The Washington Times

Inside Politics: GOP Senate candidate blames Romney for drop

Former Wisconsin governor and current U.S. Senate candidate Tommy Thompson says his declining poll numbers in recent days are due partly to Republican presidential candidate Mitt Romney’s lack of momentum on the presidential campaign trail.

Mr. Thompson, a Republican, was considered a favorite as recently as last month in his Senate race against Democratic Rep. Tammy Baldwin, but a poll released Wednesday by Marquette University Law School shows him trailing Ms. Baldwin by 9 percentage points.

A CBS/New York Times/Quinnipiac University poll released this week showed the race as tied at 47 percent. A Marquette poll last month showed Mr. Thompson with a 9-point lead.

Mr. Thompson downplayed the gap in an interview with WKOW-TV in Madison, Wis., but said his declining numbers have been caused in part by the Romney campaign’s negative momentum in recent weeks.

WHITE HOUSE

Obama joins the chorus: Let Teddy win

It seems President Obama wants Teddy, one of the Washington Nationals baseball team’s four oversized presidential mascots, to finally be allowed to win a race at the ballpark.
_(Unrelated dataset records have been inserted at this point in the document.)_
{"formula": "MgHf3N4", "sg": "No. 221", "case": "start: PBEsol", "xc": "G0W0 from PBEsol", "inelastic lifetime τ of 2 eV electrons from PBEsol-based G0W0 [fs]": 9.1, "electron inelastic mean free path at 2 eV (G0W0 on top of PBEsol) [nm]": 6.7, "inelastic lifetime τ of 2 eV holes from PBEsol-based G0W0 [fs]": 7.7, "hole λ_inel (2 eV, G₀W₀ on PBEsol) [nm]": 5.9, "electron inelastic mean free path at 5 eV (G0W0 on top of PBEsol) [nm]": 1.5}
{"formula": "NaSi3As", "sg": "No. 160", "xc": "HSE06", "calculated band gap [eV]": 0.82}
{"formula": "wurtzite MgTe", "sg": "P63mc", "xc": "a fit to the RPA's screening (on r²SCAN's bands)", "screening parameter [Å⁻¹]": 1.09}
{"formula": "CsCuO", "sg": "No. 164", "xc": "r²SCAN+U", "E_f [eV per atom]": -1.07}
{"formula": "Cu3VTe4", "sg": "I-4c2", "case": "(001) surface", "xc": "r2SCAN", "VBM depth below vacuum [eV]": 4.61}
{"formula": "Zr10Ir9AuGe2Sb8", "sg": "No. 8", "case": "(15-3) slab", "xc": "r²SCAN+rVV10", "remark": "may be polar", "surface energy γ [J m⁻²]": 2.02}
{"formula": "Mg2VO3", "sg": "I4/mmm", "xc": "r2SCAN", "max. atomic moment [μ_B]": 2.12, "magnetic polarization J [T]": 0.00, "energy of the lowest non-ferromagnetic order relative to the ferromagnetic state [meV per magnetic atom]": -253}
{"formula": "Y2MnO5", "sg": "No. 12", "xc": "HSE06", "calculated minimum direct band gap [eV]": 3.35, "calculated band-gap energy (incl. SOC) [eV]": 3.34}
{"formula": "Ag4AsTe4I", "sg": "No. 82", "case": "spin polarisation off", "xc": "r2SCAN", "theoretical density [g/cm³]": 5.99, "crystal binding energy relative to isolated atoms [eV per atom]": 2.54}
{"formula": "Sb2O2BrF", "sg": "No. 2", "xc": "HSE06", "calculated band gap [eV]": 3.57}
{"formula": "SrPtIr2O6", "sg": "Cmmm", "xc": "r2SCAN", "total magnetic moment per atom [μ_B/atom]": 0.00}
{"formula": "SrLaZrTaO4N2", "sg": "No. 4", "xc": "HSE06", "E_f [eV per atom]": -2.72}
{"formula": "Li2MgNbO2F3", "sg": "Imm2", "xc": "r2SCAN", "bulk elastic modulus [GPa]": 105}
{"formula": "AgFeGe2O6", "sg": "C2/c", "case": "temperature: 300", "xc": "HSE06", "proportion of heat-carrying phonon scattering due to 4-phonon interactions at 300 K (Peierls-Boltzmann equation, HSE06 hybrid functional) [%]": 18.2, "phonon mean free path at 50% cumulative lattice thermal conductivity at 300 K (BTE, HSE06) [nm]": 6.8}
{"formula": "CsBaSb", "sg": "No. 129", "case": "(001) slab", "xc": "r2SCAN", "VBM depth below vacuum [eV]": 2.27}
{"formula": "YGaH2", "sg": "No. 63", "xc": "G0W0 from r²SCAN", "excited-electron lifetime at 2 eV from one-shot GW [fs]": 18.1, "electron inelastic mean free path λ at 2 eV in the G0W0 approximation [nm]": 10.2, "electron inelastic mean free path λ at 5 eV in the G0W0 approximation [nm]": 1.4, "hot-hole lifetime at 2 eV (G0W0) [fs]": 11.1, "hole λ_inel (2 eV, G₀W₀) [nm]": 5.6}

The Teddy Roosevelt character has never won, or at least not legitimately, in the nightly race against oversized George Washington, oversized Thomas Jefferson and oversized Abe Lincoln.
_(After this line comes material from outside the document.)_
{"compound": "β-tin", "system": "under uniaxial strain of +1.5% in the [110] direction", "method": "r2SCAN", "DOS within ~0.2 eV of E_F [states/eV per atom]": 0.448, "⟨v_F⟩ [10⁵ m/s]": 13.28, "polarization-averaged intraband plasma energy [eV]": 8.996, "ρ_0λ averaged over transport directions [10⁻¹⁶ Ω m²]": 8.763, "strain-induced change in total energy [meV atom⁻¹]": 1.284, "uniaxial tensile stress (negative in compression) [GPa]": 0.887}
{"compound": "ScZrIr2", "space_group": "Fm-3m", "method": "LDA", "DOS within ~0.2 eV of E_F [states/eV per atom]": 0.751, "⟨v_F⟩ [10⁵ m/s]": 4.940}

{"formula": "orthorhombic Hf0.5Zr0.5O2(100) on amorphous SiO2", "case": "Zr atom (bonded to 7 O at 1.99 to 2.60 Å; 2.4 Å from the defect's centre; 3.9 Å into the orthorhombic Hf0.5Zr0.5O2 from the interface) at an O vacancy (charge +2; 1.8 Å into the orthorhombic Hf0.5Zr0.5O2 from the interface) in a stack", "xc": "DFT-HSE06", "remark": "one small model of the interface; the alloy is an ordered stand-in", "intrinsic-atomic-orbital (IAO) charge of Zr (ground state) [e]": 1.57}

Fans in Washington have taken up Teddy’s cause, chanting for the team to let nation’s 26th president have one win — operating under the undoubtedly correct belief that the races are fixed.
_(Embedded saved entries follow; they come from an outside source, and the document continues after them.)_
Crystal & Symmetry & System & Theory & Remark & Result & experiment \\
\hline
Ba$_2$Cu$_2$SSe$_2$ & C2/m & neutral Se vacancy, 28-atom cell, μ$_i$ = μ$_i$(pure element) & r²SCAN+D4 & - & E$_{form}$ 3.86 eV & - \\
Zn$_{15}$CdS$_{10}$Te$_6$ & Cm & small pair separation & r²SCANh & - & computed largest E$_g$ near the Fermi energy 1.204 eV; computed HOMO-LUMO gap 1.204 eV & - \\
Pd$_8$AgZn$_2$ & C2/m & - & GGA-PBEsol & - & softest optical mode frequency at q = 0 (negative if unstable) 87.11 1/cm & - \\
InAl$_6$P$_7$ & I$\bar{4}$m2 & neutral interstitial In, 28-atom cell, μ$_i$ = μ$_i$(pure element) & AM05 & doubtful: it includes the strain energy of another functional's geometry & E$_{form}$ 3.69 eV & - \\
sodium bifluoride & Pnnm & - & PET-MAD-S 1.6+D3(BJ) (machine-learned potential) & - & volume 10.7 Å^3/atom & NaHF2 (R-3m): volume = 11.98 Å³/atom (diffraction) \\
zirconium tetrafluoride & Ccce & ultrathin sheet, 2 monolayers & r²SCAN+D3(BJ) & - & valence band maximum below the vacuum level 10.35 eV & - \\
CoPtCu$_4$ (10$\bar{1}$0) surface & P$\bar{3}$m1 & 9.0 Å thick film & WC & doubtful: it includes the strain energy of another functional's geometry & specific surface energy 1.86 J m⁻² & - \\
VFe$_2$Ni & P4/mmm & - & r²SCAN & doubtful & a 3.604 Å; c-axis lattice parameter 3.578 Å & - \\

In a tongue-in-cheek interview with ESPN, Sen. John McCain, Arizona Republican, said it was time to let Teddy claim victory, and on Thursday Mr. Obama’s spokesman chimed in and said the First Fan agrees.

“This is an outrage. I agree with Sen. McCain, I’m comfortable saying my boss agrees with Sen. McCain,” press secretary Jay Carney told reporters traveling on Air Force One.

CAMPAIGN

Professors are big stuffers of an Obama campaign fund

The fundraising committee through which President Obama solicits his largest campaign donations relied overwhelmingly on professors from elite universities last month.

The top donors, measured by frequency of donation, were Duke University, the University of Michigan, University of California, University of Washington and Stanford University, and Mr. Obama’s alma maters of Columbia and Harvard.